The trip down to Isla Estanque off the southern tip of Isla Angel de La Guarda is about 40 nautical miles. So it would take us anywhere from 8 to 12 hours and, what with the strong tidal currents, 8 hours was pretty unlikely. The sea was dead flat when we headed out and there wasn’t even a breath of wind. We motored along at 2000 RPM making about 4 knots, occasionally higher and often lower. We would be going against the tide until about 3:00 in the afternoon. We had a brief period of about 2 hours in the early afternoon when we actually got to sail in 7-10 knot winds. Unfortunately, they were almost on our nose so we didn’t make a lot of progress as we tacked back and forth across our rhumb line. About the time that I decided to say “screw this”, the wind died off anyway. We arrived at our anchorage and were anchored in 30′ of water at 1830 making this a 12 hour trip. Let’s see, 40 miles in 12 hours equals an average speed of 3.3 knots. Man! That’s flying!
Along the way, I noticed that the alternator didn’t seem to be putting out any juice. I’ve noticed this occasionally before but it usually corrects itself eventually making me think that maybe the regulator is sensing voltage from the solar panels or something but this time it never did correct itself. Fortunately, I have a spare alternator on board.
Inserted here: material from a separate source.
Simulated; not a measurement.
{"formula": "Cu6TaNbSe8", "space_group": "F-43m", "property": "point defect", "of": {"defect": "Se vacancy", "site": ["Se", "16e", 0.6247, 0.6247, 0.6247]}, "method": {"name": "r²SCAN supercell at one k-point, searched from several starting structures in PBEsol, corrected for its size, and set against HSE06's band edges", "program": "VASP 6.6.1, with our DFT code for the band edges and the permittivity, and pydefect 0.10.1 for the correction", "known_error": "Seven anion vacancies' levels were 0.6 eV from measured ones on average; formation energies were 0.5 eV off for Schottky and Frenkel pairs, nearly all in halides, and a like calculation of neutral oxygen vacancies was 0.8 eV off."}, "notes": ["Charges from +2 to −2 were calculated, in a supercell of 64 atoms whose images lie 11.3 Å apart. There, at one mean-value k-point, away from Γ, VASP relaxed twelve defect structures with PBEsol, and then, with r²SCAN, the best at each charge that the defect held. A relaxation stops, often at its first step in the second functional, once it is predicted to gain under 4 meV more in the first or 8 meV in the second, and that gain is counted. One that runs out of steps may have up to 50 meV left. The size correction (after Kumagai and Oba) uses a static permittivity of 7.0. Of two sites it is on the one that is lowest at a charge of +2, by 0.18 eV in PBEsol. Its other charges were started only there, and on another site its levels may differ.", "The remaining notes are on the crystal's structure and ground state.", "r²SCAN puts Cu's and Ag's filled d levels too high, so such a compound's gap is typically 0.6 to 1.1 eV too narrow, and can close."], "values": {"host_band_gap_eV": 2.3, "stable_charges": [1, 0, -1], "transition_levels": [{"charges": "+1/0", "above_valence_band_eV": 0.94, "below_conduction_band_eV": 1.36}, {"charges": "0/-1", "above_valence_band_eV": 2.03, "below_conduction_band_eV": 0.27}], "formation_energy_with_fermi_level_at_valence_band_top_eV": {"+2": 2.59, "+1": 2.2, "0": 3.13, "-1": 5.16, "-2": 7.91}, "formation_energy_with_fermi_level_in_mid_gap_eV": 3.13, "growth_for_these_energies": {"favours_the_defect": "most", "chemical_potentials_from_elements_at_0_K_eV": {"Se": -0.9}, "in_equilibrium_with": ["elemental Cu", "solid Cu₃TaSe₄ from the Materials Project", "solid Nb₅Se₈ (structure by analogy)"]}, "opposite_growth": {"chemical_potentials_from_elements_at_0_K_eV": {"Se": 0.0}, "in_equilibrium_with": ["elemental Se"], "adds_to_formation_energy_eV": 0.9}, "unpaired_electrons": {"+1": 1, "0": 0, "-1": 1}, "capture_of_a_carrier": {"charge_before": 1, "captures": "electron", "zero_phonon_line_eV": 1.36, "relaxation_energy_eV": 0.37, "mean_phonon_energy_meV": 9, "huang_rhys_factor": 40.5, "classical_barrier_to_nonradiative_capture_eV": 0.66, "emission_peak_if_radiative_eV": 0.99, "emission_width_at_300_K_eV": 0.33}}, "structure": {"cell": {"a": 11.33}, "sites": [["Cu", "24f", 0.2503, 0, 0], ["Ta", "4a", 0, 0, 0], ["Nb", "4b", 0.5, 0.5, 0.5], ["Se", "16e", 0.1245, 0.1245, 0.1245], ["Se", "16e", 0.6247, 0.6247, 0.6247]], "relaxed_in": "r²SCAN", "starting_structure": "a calculated one from the Materials Project"}, "ground_state": {"method": "r²SCAN", "program": "our DFT code", "energy_above_hull_meV_per_atom": 0, "magnetic_order": "none"}, "notes_on_the_results": {"notes": ["Aligned by the mean electrostatic potential, HSE06's valence-band top lies 0.51 eV below r²SCAN's, and its conduction-band bottom 0.17 eV above r²SCAN's, whose gap is 1.63 eV with the supercell's settings. These values leave out spin–orbit coupling, which narrows the ground state's gap by 0.02 eV. Unless it is said below, a deep level stays put while those edges move, so its depth changes by that edge's shift.", "At a charge of +1, with one unpaired electron and 85% of the atoms' spin on one Nb, its 3 nearest Cu (at first 2.45 Å away) move about 0.4 Å outwards, and its nearest Nb (at first 2.45 Å away) moves about 0.05 Å outwards. At a charge of 0, its 3 nearest Cu (at first 2.45 Å away) move about 0.05 Å inwards, and its nearest Nb (at first 2.45 Å away) moves about 0.2 Å outwards. At a charge of −1, with one unpaired electron and 60% of the atoms' spin on one Nb, its 3 nearest Cu (at first 2.45 Å away) move by up to 0.1 Å outwards and 0.5 Å inwards, and its nearest Nb (at first 2.45 Å away) moves about 0.1 Å outwards.", "At a charge of +1 the defect can capture an electron from the conduction-band bottom, which frees 1.36 eV. The atoms then move, by 8.2 amu^½ Å in mass-weighted distance, and give 0.37 eV to phonons, so the emission peaks at 0.99 eV. By the forces that set off that motion, the phonons' mean energy is 9 meV, and so the Huang–Rhys factor is 41. That makes the band 0.14 eV wide at half its height in the cold, and 0.33 eV at 300 K. The two states' parabolas cross 0.66 eV up, which is the classical barrier to capture without light. Any error in HSE06's gap passes into these energies. Stiff modes rule the phonons' mean energy, so the Huang–Rhys factor is a lower bound. In our tests in GaN, this method's emission peaks were 0.15 to 0.9 eV too low."]}, "run_times": {"this_property": ["Our DFT code, r²SCAN single point (16 atoms, 3×3×3 k-mesh): 14 s on 4 vCPUs (AMD EPYC).", "Our DFT code, HSE06 single point with band energies (16 atoms, 3×3×3 k-mesh, bands at 1 k-point): 56 s on 16 vCPUs (AMD EPYC).", "Our DFT code, r²SCAN single point with band energies (16 atoms, 4×4×4 k-mesh, bands at 4 k-points): 25 s on 4 vCPUs (AMD EPYC).", "Our DFT code, r²SCAN DFPT Γ-point phonons, permittivity and Born charges with their ground state (16 atoms, 4×4×4 k-mesh, further k-points of its own for the field's response): 63 s on 16 vCPUs (AMD EPYC).", "pydefect, finite-size charge corrections, 15 runs: 2 to 4 s each on 4 vCPUs (AMD EPYC), summing to 41 s.", "Its runs, timed or not, include those on the perfect crystal, and any on an element, but not those behind its hull of competing phases."]}}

In the Heather and Shawn book, this anchorage is called Isla Estanque even though it’s not actually on the Isla but rather on the mainland. That said, Isla Estanque is, so far, a vast improvement over the conditions we experienced at Refugio. I can’t speak to the water clarity yet although I suspect it’s the same level of murkiness. But we had a sweet, cool breeze out of the south all evening and all night long. And so far, no bees. Lots and lots of birds, mostly pelicans and seagulls, but no bees (so far – fingers crossed).
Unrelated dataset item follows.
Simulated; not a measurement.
{"formula": "Sc3Nb", "space_group": "Pmm2", "property": "relaxed structure and formation energy", "method": {"name": "r²SCAN", "program": "dft", "known_error": "On alloys and other crystals with few anions or none in our tests, it missed measured formation enthalpies by 0.05 eV per atom and volumes by 1.5% on average. Its competing phases and elements may have used any of our builds. Put on one zero, their energies agreed within 0.13 meV per atom in nine of ten, but about one magnetic run in fifty ended in another state."}, "notes": ["A learned potential took the relaxation's first steps, and DFT finished it. No distortion of lower symmetry was looked for, except any that an order of spins or orbitals brings, so the crystal may be unstable against one.", "The hull is built from a list of measured and predicted phases of these elements, in the same method. Most of those were relaxed by a learned potential and then loosely by DFT, which in a few left the potential's cell as it was.", "In our tests the cohesive energies of 22 transition metals missed by 0.4 eV per atom on average, and a compound carries its elements' errors in proportion.", "The states at the Fermi level are averaged over about 0.1 eV.", "A label such as Sc1 counts that element's sites, in the structure's order.", "The formation energy is relative to hcp Sc (ferromagnetic in r²SCAN, unlike the real metal; the moments lower that metal by about 40 meV per Sc atom) and bcc Nb."], "caution": "Some of these results are doubtful; see the notes after them.", "structure": {"cell": {"a": 3.147, "b": 5.029, "c": 5.646}, "sites": [["Sc", "1a", 0, 0, 0], ["Sc", "1b", 0, 0.5, 0.3205], ["Sc", "1c", 0.5, 0, 0.5224], ["Nb", "1d", 0.5, 0.5, 0.8279]], "relaxed_in": "r²SCAN", "before_relaxation": {"source": "a calculated one from the Alexandria database", "space_group": "Pmm2", "cell": {"a": 3.147, "b": 5.007, "c": 5.618}, "sites": [["Sc", "1a", 0, 0, 0], ["Sc", "1b", 0, 0.5, 0.3211], ["Sc", "1c", 0.5, 0, 0.5212], ["Nb", "1d", 0.5, 0.5, 0.8311]]}}, "values": {"formation_energy_eV_per_atom": 0.122, "energy_above_hull_meV_per_atom": 122, "cohesive_energy_eV_per_atom": 4.51, "band_gap_eV": 0.0, "states_at_fermi_level_per_eV_per_atom": 0.91, "unenhanced_sommerfeld_coefficient_mJ_per_K2_per_mol_of_atoms": 2.15, "density_g_per_cm3": 4.23, "volume_Å3_per_atom": 22.33, "magnetic_order": "ferromagnetic", "kind_of_order_is_decided_in_this_method": false, "net_moment_μB_per_formula_unit": 0.66, "dimensions_of_bonding": 3, "is_polar": true, "nearest_neighbours_Å": {"Sc–Nb": 3.05, "Sc–Sc": 3.1}, "neighbours": {"Sc1": "8 Sc at 3.10 to 3.34 Å and 4 Nb at 3.12 Å [anticuboctahedron]", "Sc2": "8 Sc (2 at 3.10, 2 at 3.15 and 4 at 3.18 Å) and 4 Nb (2 at 3.20 and 2 at 3.27 Å) [anticuboctahedron]", "Sc3": "2 Nb at 3.05 Å and 10 Sc at 3.12 to 3.34 Å [anticuboctahedron]", "Nb": "10 Sc at 3.05 to 3.27 Å and 2 Nb at 3.15 Å [anticuboctahedron]"}, "lowest_mixture_of_other_formulas": [{"formula": "Sc", "share_of_atoms": 0.75}, {"formula": "Nb", "share_of_atoms": 0.25}], "energy_above_that_mixture_meV_per_atom": 122}, "notes_on_the_results": {"notes": ["Another structure of this formula, one from the Materials Project in space group I4/mmm, lies 21 meV per atom above the crystal.", "The magnetic order is undecided, since a rougher run with opposed spins, which are slight within the atomic spheres, ended near or below parallel spins and wasn't followed up. DFT often gives a metal weak moments that the real one lacks, so this one's may not be real."]}, "run_times": {"relaxation_and_ground_state": ["The learned potential PET-MAD, first guess at the structure, which DFT may not use (4 atoms): 8 s on 4 vCPUs (AMD EPYC).", "r²SCAN single point, 13 runs: from 12 s (4 atoms, 360 k-points, light settings) to 1.9 min (8 atoms, 192 k-points, spin-polarised, light settings) on 4 vCPUs (Intel Xeon), summing to 13 min.", "r²SCAN single point, 2 runs (16 atoms, spin-polarised, light settings): 74 s (96 k-points) and 88 s (100 k-points) on 16 vCPUs (Intel Xeon).", "r²SCAN relaxation, 3 runs (4 atoms): from 21 s (2,420 k-points, 4 steps) to 66 s (2,340 k-points, spin-polarised, 5 steps) on 16 vCPUs (Intel Xeon), summing to 1.9 min.", "r²SCAN relaxation (4 atoms, 432 k-points, 5 steps): 24 s on 4 vCPUs (Intel Xeon).", "r²SCAN single point with band energies (4 atoms, 2,340 k-points, bands at 405 k-points, spin-polarised): 42 s on 16 vCPUs (Intel Xeon).", "Together these used 2.3 vCPU-hours."]}}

Our next leg, to Isla Partida, is only 15 miles. Our plan was to have a slow, sleep-late morning, change the alternator, and then head out this afternoon. But, looking at the weather, it looks like we may get a few days of moderate southerlies starting tomorrow. That means we could be stuck in Isla Partida a few days waiting for them to blow out. And, just looking at the charts, Isla Partida is tiny. And there might be bees. So, if we’re going to get stuck somewhere, we choose here. Works out well because it’s already 10:00 and I haven’t even started making my breakfast yet. I chose to write to you all first. No, no, that’s okay. Please hold your applause. It’s just the kind of guy I am.
So, the plan now is that we’ll stay here a day or two or three, but today for sure. After breakfast, I’ll change alternators. We ran the generator when we got here last night to make up for what the alternator didn’t do yesterday. We had planned to charge the computers and make water while the engine was running but the un-alternating alternator changed that. So we did it all last night with the Honda 2000. So today I have to change oil in the Honda and restow it. Then I’ll check my engine fluids so we’re ready to head out whenever the time is right.
Looking forward to a lazy-ish day with a nice cool breeze blowing.